## Required action
Exactly the lines from the one containing "Formula & Space" through the end of the data below are to be reproduced, and nothing besides them.

## Record excerpts
C1 Mo2 Si1 (space group Pmn21) by r²SCAN => cell length a 3.007 Å, cell parameter along the b axis 6.586 Å, unit-cell parameter c 5.201 Å, crystallographic density Dx 7.481 g/cm^3, average distance from each atom to its closest neighbor 2.179 Å
NiAs-type ScTe (space group P63/mmc), uniaxial [11-20] strain of -1.5% by HSE06 => calculated VBM–CBM gap 0.00 eV
Cu2 In1 Pd3 (space group P-6m2) by r2SCAN+SOC => atomic volume 15.1 Å3/atom
B1 La1 N2 (space group R-3m), -2.25% biaxial strain parallel to (10-10) by vdW-DF-C09 => atomic volume 16.2 Å3/atom [experiment: unstrained B1 La1 N2 (P-1): volume 12.64 Å³/atom (diffraction)]
B2 N1 Rh2 Sr1 (space group I4/mmm) by SevenNet-0 (machine-learned potential) => bulk modulus 190 GPa
B5Bi2As2Sb (space group R3m), -1% biaxial strain in the (0001) plane by mTASK => calculated minimum direct band gap 0.784 eV
TaMoSi2C4 (space group P3m1), at 4 GPa by r²SCAN (remark: without LO-TO splitting) => maximum zone-center phonon frequency (no LO-TO splitting) 775 cm-1
Hg2 Mg2 S3 Se1 (space group R3m) by MACE-MPA-0 (machine-learned potential) (remark: without LO-TO splitting) => maximum zone-center phonon frequency (no LO-TO splitting) 335 cm-1
In1 La7 (space group Fm-3m) by HSE06 => density of electronic states g(E) within roughly 0.2 eV on either side of the Fermi level 1.057 states/eV per atom
Al1 N3 Sc2 (space group P-3m1) by HSE06 => calculated VBM–CBM gap 1.41 eV
Au2 Ga1 Y2 (space group Cmmm) by rev-vdW-DF2 => density of electronic states g(E) within roughly 0.2 eV on either side of the Fermi level 0.624 states/eV per atom
Hf1 S2 Se2 Zr1 (space group Cm), uniaxially strained by +3% along [010], zero transverse strain by HSE06+D3 => average distance from each atom to its closest neighbor 2.582 Å, d_min(S–first shell) 2.526 Å, maximum first-shell bond length around sulfur 2.573 Å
First-principles data

Formula	Space group	Case	Method	Remark	Result
Ba₂Bi₂Zn(010) slab	Ibam	terminated by Ba over Bi, from the bulk band edges	r2SCAN+rVV10	-	ionisation energy 2.98 eV
Cd3(AsO4)2	P21/c	Li on Cd's site, site 4e at 0.36 0.69 0.63	HSE06	-	(+/0) CTL above the VBM 0.52 eV; (+/0) CTL below the CBM 2.99 eV; (0/-) CTL above the VBM 0.70 eV; (0/-) CTL below the CBM 2.80 eV
Ag2HgGeS4	Pc	Sb on Ge's site, in the growth that favours it most	r2SCAN with HSE06 band edges	further charges may be stable	formation energy (EF = Eg/2) 0.40 eV
C	Fd-3m	Mg on C's site next to a vacancy of C	r2SCAN	Mg_C–v_C(-3) may not be converged; Mg_C–v_C(-4) may not be converged	(3-/4-) CTL above the VBM 4.62 eV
Formula & Space group & Case & Functional & Result \\
\hline
4M-YSeF & - & S at the F position (SF), Wyckoff 2e, x = 1.02, y = 0.25, z = 0.55 & r2SCAN with HSE06 band edges & number of unpaired electrons in the +1 charge state 0.00; number of unpaired electrons in the 0 charge state 1; number of unpaired electrons in the -1 charge state 0.00 \\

## Expected output
Formula & Space group & Case & Functional & Result \\
\hline
4M-YSeF & - & S at the F position (SF), Wyckoff 2e, x = 1.02, y = 0.25, z = 0.55 & r2SCAN with HSE06 band edges & number of unpaired electrons in the +1 charge state 0.00; number of unpaired electrons in the 0 charge state 1; number of unpaired electrons in the -1 charge state 0.00 \\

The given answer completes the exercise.